Nearly 10 months after Mashal Khan was lynched to death by a mob in Mardan on the false pretext of blasphemy, a verdict handed down by an Anti-Terrorist Court in Haripur gave a death sentence to one of the accused, life sentences to four others and four-year prison sentences to 25 people. The remaining 26 suspects who had been charged in the case were acquitted due to lack of evidence. It is not for us to say if justice has been done; only Mashal’s family, which has been through so much suffering, has the moral authority to decide if this counts as justice. No amount of guilty verdicts will bring their precious son back but the hope is that strong punishments may allow the Mashals of the future to live without the fear that their ethics and courage could be fatal. The verdict itself gives cause for some cautious optimism but also lots of worries. It is worth noting that Mashal was far from the first person to be the victim of a mob riled up by false allegations of blasphemy but that this is the first time that any members of such mob have been found guilty in a judicial trial. That this happened is entirely due to the unstinting efforts of Mashal’s father. From the very start, including while Mashal was being lynched by the mob, the authorities did nothing to stop it. The investigation was slow and Mashal’s family was under such threats that it had to move. That a guilty verdict was still reached for a large portion of the mob was only possible because Mashal’s family never relented in the pursuit of justice.

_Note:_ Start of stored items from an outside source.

Values estimated by a neural network for known or invented materials (not first-principles results).

Calculations on the Pt_Sc–Sc_Pt double antisite in Pt$_{2}$Sc in Fd$\bar{3}$m (charge: 0) with ML-r2SCAN yield a total energy change on exchanging the positions of two nearby atoms of 2.28 eV.
Calculations on MoZr$_{2}$C$_{3}$ in P$\bar{3}$m1 with ML-r2SCAN yield a predicted band gap of 0.00 eV.
Calculations on a-Si$_{0.59}$N$_{0.34}$O$_{0.07}$ (mass density 2.511 g cm⁻³) with ML-r2SCAN+rVV10 (remark: a learned potential made the glass) yield a formation energy per atom (E$_{form}$) of -0.80 eV per atom.
With ML-r2SCAN+D3, we obtain for amorphous Ge21As16Sb43S20 (remark: a learned potential made the glass) a formation energy per atom (ΔE$_{f}$) of -0.01 eV per atom.
Calculations on a-Al$_{0.17}$P$_{0.05}$Se$_{0.78}$ with ML-r2SCAN+rVV10 (remark: a learned potential made the glass) yield a ρ of 3.97 g/cm^3.
Calculations on a (100) slab of IrGa$_{2}$O$_{5}$ in Cmcm (from the bulk band edges) with ML-HSE06 yield a VBM depth below vacuum of 6.19 eV.
Calculations on the (001) surface of K2BaPa2O7 in I4/mmm with ML-r2SCAN yield a VBM depth below vacuum of 3.93 eV.
With ML-r2SCAN with HSE06 band edges, we obtain for the InGaP$_{2}$(001)/Sc$_{5}$Sn$_{3}$ interface (remark: this method failed a lab check) a Φ$_{Bn}$ of 0.64 eV.
With ML-r2SCAN+D3, we obtain for a-Ga$_{0.06}$As$_{0.43}$S$_{0.51}$ (remark: a learned potential made the glass) a predicted band gap E$_{g}$ excluding band-tail states of 1.78 eV.
With ML-r2SCAN with HSE06 band edges, we obtain for the ZnS(110)/PtSn$_{2}$ interface (remark: this method failed a lab check) a Φ$_{Bn}$ of 1.62 eV.
With ML-r2SCAN, we obtain for the (110) surface of AgAl3As2Te2 in P-4m2 a VBM depth below vacuum of 5.36 eV.
Calculations on amorphous W$_{0.81}$C$_{0.19}$ alloy (mass density 2.482 g cm⁻³) with ML-r2SCAN+rVV10 (remark: a learned potential made the glass) yield a formation energy per atom (E$_{form}$) of 0.52 eV per atom.
Calculations on a (11$\bar{1}$) slab of Ir$_{4}$Rh$_{3}$Co$_{2}$ in C2/m with ML-RPBE yield a C adsorption energy (RPBE) of 1.39 eV.
Calculations on Li(110) [Im$\bar{3}$m] deposited on Cu$_{2}$ZnSiTe$_{4}$(001) [I$\bar{4}$2m] with ML-r2SCAN+rVV10 with HSE06 band edges (remark: this method failed a lab check) yield a Φ$_{Bn}$ of 0.32 eV.
With ML-r2SCAN with HSE06's shift, we obtain for amorphous silicon yttrium hafnium oxynitride (Y/(Si+Y+Hf) = 0.36, Hf/(Si+Y+Hf) = 0.15, N/(N+O) = 0.5) (remark: a learned potential made the glass; this method failed a lab check) a predicted band gap energy by the Tauc method of 4.00 eV.
Calculations on SnTiS$_{3}$O$_{12}$ in R3c with ML-r2SCAN yield a static dielectric constant ε$_{0}$ of 17.2.
Calculations on Ba2Ag4Ge3Sb in P-4m2 with ML-r2SCAN yield a predicted band gap of 0.00 eV.
With ML-r2SCAN, we obtain for Hf$_{6}$Fe$_{8}$Sb$_{8}$Pd$_{5}$Rh in Cm a predicted band gap of 0.00 eV.
Calculations on Ga$_{2}$Hf$_{4}$CN$_{2}$ in Pnnm with ML-r2SCAN yield an E$_{form}$ of -1.19 eV per atom.
With ML-r2SCAN, we obtain for sodium tetrathiotantalate (Na$_{3}$TaS$_{4}$) in Fdd2 a predicted band gap of 3.03 eV.
With ML-r2SCAN+rVV10, we obtain for Cd$_{3}$Mn$_{3}$Mg$_{2}$Te$_{8}$ in C2/m a predicted band gap of 1.51 eV.
With ML-r2SCAN+D3, we obtain for a-Ge$_{0.34}$Te$_{0.31}$Se$_{0.35}$ (remark: a learned potential made the glass) a formation energy per atom (ΔE$_{f}$) of -0.06 eV per atom.
Calculations on a (112) slab of SnNb$_{2}$ in I4/mcm with ML-r2SCAN yield a surface energy σ of 1.62 J/m2.
Calculations on Cu interstitial migration in Ti$_{6}$Cu$_{2}$O$_{13}$ in C2/m (ion charge: 2, path: the easiest) with ML-HSE06 on a learned potential's paths yield an activation barrier for hopping of 0.39 eV.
# Approximate values from a learned model (not calculations)

We ran ML-r²SCAN on Ni3Pt on amorphous ZrO2 with 4.5 O/nm² between them (remark: a learned potential made the glass; this method failed a lab check) and found that its effective work function is 5.25 eV.
When the alumina–crystalline Sc3Zr interface, with 4.5 interfacial O atoms per nm² is calculated with ML-r²SCAN (remark: a learned potential made the glass; this method failed a lab check), the effective work function is 3.28 eV.
We ran ML-r²SCAN on crystalline HfTiC2 on amorphous ZrO2 (remark: a learned potential made the glass; this method failed a lab check) and found that its effective work function is 4.59 eV.
We ran ML-r²SCAN on the silica–CuNi interface (remark: a learned potential made the glass; this method failed a lab check) and found that its effective work function is 4.23 eV.
We ran ML-r²SCAN on the alumina–crystalline IrTaN2 interface, with 4.5 interfacial O atoms per nm² (remark: a learned potential made the glass; this method failed a lab check) and found that its effective work function is 5.13 eV.
We ran ML-r²SCAN on largely disordered PtY on amorphous SiO2 (remark: a learned potential made the glass; this method failed a lab check) and found that its effective work function is 3.20 eV.
When the zirconia–tin interface, with 2 interfacial O atoms per nm² is calculated with ML-r²SCAN (remark: a learned potential made the glass; this method failed a lab check), the effective work function is 4.41 eV.
When crystalline Ti3HfN4 on amorphous HfO2 is calculated with ML-r²SCAN (remark: a learned potential made the glass; this method failed a lab check), the effective work function is 3.61 eV.
When TiSi3 on amorphous SiO2 is calculated with ML-r²SCAN (remark: a learned potential made the glass; this method failed a lab check), the effective work function is 4.26 eV.
When largely disordered Tl on amorphous Al2O3 is calculated with ML-r²SCAN (remark: a learned potential made the glass; this method failed a lab check), the effective work function is 3.75 eV.
We ran ML-r²SCAN on the zirconia–lutetium interface (remark: a learned potential made the glass; this method failed a lab check) and found that its effective work function is 3.60 eV.
When crystalline WZr on amorphous ZrO2 is calculated with ML-r²SCAN (remark: a learned potential made the glass; this method failed a lab check), the effective work function is 3.65 eV.
We ran ML-r²SCAN on the hafnium oxide–crystalline Re3Ir interface (remark: a learned potential made the glass; this method failed a lab check) and found that its effective work function is 4.46 eV.
When the hafnium oxide–crystalline Zr3Ta interface is calculated with ML-r²SCAN (remark: a learned potential made the glass; this method failed a lab check), the effective work function is 3.60 eV.
We ran ML-r²SCAN on largely disordered HfY on amorphous HfO2 (remark: a learned potential made the glass; this method failed a lab check) and found that its effective work function is 3.38 eV.
We ran ML-r²SCAN on Sc3In on amorphous SiO2 (remark: a learned potential made the glass; this method failed a lab check) and found that its effective work function is 3.50 eV.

# A fitted model's guesses for known or invented materials (not simulated directly)

Rb2LaReN4 (I-4)
functional: ML-DFT (r2SCAN)
estimated least direct gap slope with log volume: -1.33 eV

A fitted model's guesses (not calculations):

Q: What does ML-DFT-r2SCAN give for Ni2Pd7Te (space group P-3)?
A: The predicted energy band gap is 0.00 eV.

Task: estimate the ML-DFT-r2SCAN result for SrMg₃(P₂O₇)₂ (space group P2₁2₁2).
Answer: predicted energy band gap 6.09 eV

ZnIn4As4S (space group R3m) by ML-r2SCAN+rVV10 => r2SCAN-BTE orientationally averaged lattice thermal conductivity at 300 K in the isotopically pure limit 9.1 W/(m K)
C22H16O (space group Pnna) by ML-HSE => estimated E_gap 3.15 eV
glassy ScSiOx (Sc:Si = 56:44) by ML-r²SCAN (remark: a learned potential made the glass) => estimated bandgap with tail states 4.28 eV
Li2Ni3As (space group P-62m) by ML-r²SCAN => bulk resistivity at room temperature 18.2 μΩ-cm
Ba3Pd2Bi4 (space group Cm) by ML-r2SCAN+rVV10 => formation enthalpy -0.82 eV per atom
MgU4N3 (space group P63/mmc), (10-12) surface by ML-LDA => surface energy 1.76 J m-2
glassy B-Al-O-N (cation ratio B:Al = 64:36, N/(N+O) = 0.5) by ML-r2SCAN+rVV10 (remark: a learned potential made the glass) => modulus of elasticity 123 GPa
glassy MgTeOx (Mg:Te = 91:9) by ML-r2SCAN+rVV10 (remark: a learned potential made the glass) => density 3.45 g cm⁻³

Properties predicted by machine learning for known or invented materials (not simulated directly):

| crystal | theory | remark | energy of formation from the elements [eV per atom] |
|---|---|---|---|
| amorphous Fe–Ti–B–P alloy (76 at.% Fe, 5 at.% Ti, 4 at.% B and 15 at.% P) | ML-r2SCAN | a learned potential made the glass | -0.11 |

Hf2TiNi5 datasheet
ML-estimated microhardness (typ.): 13 GPa
Co0.38Ru0.62Si datasheet
ML-estimated microhardness (typ.): 10 GPa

Estimates, from a fitted model

Each compound, then its ML-estimated band gap [electronvolts]
Al0.52In0.48N = 2.93
La2Mn2S2O3 = 1.74
Zn0.32Hg0.68Se = 0.52
La4S3AsBr3 = 2.23
B5H7Te = 3.91
Ca3Ti1.7Nb0.3Si3O12 = 1.85
CrAgP1.97As0.03S6 = 1.29
GeHg0.8Cd0.2S2 = 2.15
Machine-learning estimates for materials that may not exist.

Q: What does ML-hybrid DFT (HSE06) give for tetragonal K2CdSiS4 (I-42m)?
A: The estimated band gap Eg is 3.9 eV.

Task: estimate the ML-hybrid DFT (HSE06) result for rhombohedral BNbO3 (R3m).
Answer: estimated band gap Eg 1.9 eV

Q: What does ML-HSE06 with spin-orbit coupling give for Li4InGa11Ge8S8 (P-4m2)?
A: The estimated band gap Eg is 0.9 eV.

Task: estimate the ML-hybrid DFT (HSE06) result for RbPrSiSe4 (P21) (remark: 4f levels left out).
Answer: estimated band gap Eg 3.0 eV

Task: estimate the ML-G0W0 with spin-orbit coupling result for monoclinic NaAg2Bi3S6 (C2/m).
Answer: estimated band gap Eg 0.9 eV

Q: What does ML-hybrid DFT (HSE06) give for tetragonal SrCaTiPdO6 (P4/mmm)?
A: The estimated band gap Eg is 1.8 eV.

Task: estimate the ML-hybrid DFT (HSE06) result for Nd2Ge2O7 (C2/m) (remark: 4f levels left out).
Answer: estimated band gap Eg 5.7 eV

Task: estimate the ML-hybrid DFT (HSE06) result for hexagonal Gd3Ru4Zn12 (P63/mmc).
Answer: estimated band gap Eg 0.0 eV

Task: estimate the ML-hybrid DFT (HSE06) result for Sr2ZrP2N6 (R-3m).
Answer: estimated band gap Eg 2.1 eV

Task: estimate the ML-hybrid DFT (HSE06) result for rhombohedral Rb2ScSbSe4 (R-3m).
Answer: estimated band gap Eg 1.6 eV

Q: What does ML-hybrid DFT (HSE06) give for monoclinic Cu3RhSe6 (Pm)?
A: The estimated band gap Eg is 0.0 eV.

Task: estimate the ML-hybrid DFT (HSE06) result for tetragonal Ca3TiP4O15 (P4bm).
Answer: estimated band gap Eg 5.0 eV

Q: What does ML-hybrid DFT (HSE06) give for hexagonal La3MnGaSe7 (P63)?
A: The estimated band gap Eg is 2.6 eV.

Q: What does ML-hybrid DFT (HSE06) give for monoclinic PbMg39O40 (C2/m)?
A: The estimated band gap Eg is 4.1 eV.

Task: estimate the ML-hybrid DFT (HSE06) result for monoclinic Zn2PuO2(PO4)2 (C2/m).
Answer: estimated band gap Eg 3.1 eV

Task: estimate the ML-DD-r2SCANH result for cubic Ca4B6O13 (I-43m).
Answer: estimated band gap Eg 8.8 eV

It is clear however that even after the ATC verdict the case is far from over. The KP government itself has challenged the acquittals of 26 persons and Mashal’s father, Iqbal Khan, has said that the verdict would be appealed before the Peshawar High Court. There are more disturbing elements in sordid affair. As a nation we must accept that Mashal Khan’s murder and the brutality involving it was forgotten only weeks after the event. The media holds prime responsibility for this. So do political parties, including the PTI, the ANP and the JI whose activists are all thought to have been involved in the incident.
There are other problematic aspects to the verdict. Of the 26 people who were acquitted, CCTV footage shows most present at the lynching. The verdict also does nothing to excuse the performance of the police. A councillor of the PTI who was alleged to be one of the main accused is still in hiding and the police seem no closer to apprehending him. There has not been a full accounting of the role played by members of other political parties, including the ANP, and the university administration in Mashal’s lynching and murder. Neither has any reform been introduced either at the provincial level or even at educational institutions to prevent a recurrence of such a horrific crime. It is also galling that those law-enforcement officials who were present when Mashal was killed and did nothing have not been punished.
But perhaps what was scariest was the rapturous reception given to the 26 men who were freed. As they returned to Mardan, members of the JUI-F and JI cheered them as heroes. One of the accused has reportedly even said that he would strictly punish anyone who committed blasphemy in the future. In the end, the key persons involved in plotting the murder of Mashal remain free and those let off by the court are being treated as heroes despite the brutality that they participated in. There can be no greater indictment of the country today than the fact that even exhaustive investigations showing Mashal never committed blasphemy have not been sufficient to remove the taint such vile and irresponsible allegations place on a person, and that even a trial was not enough to get members of the mob to repent for their role in this grave crime against humanity.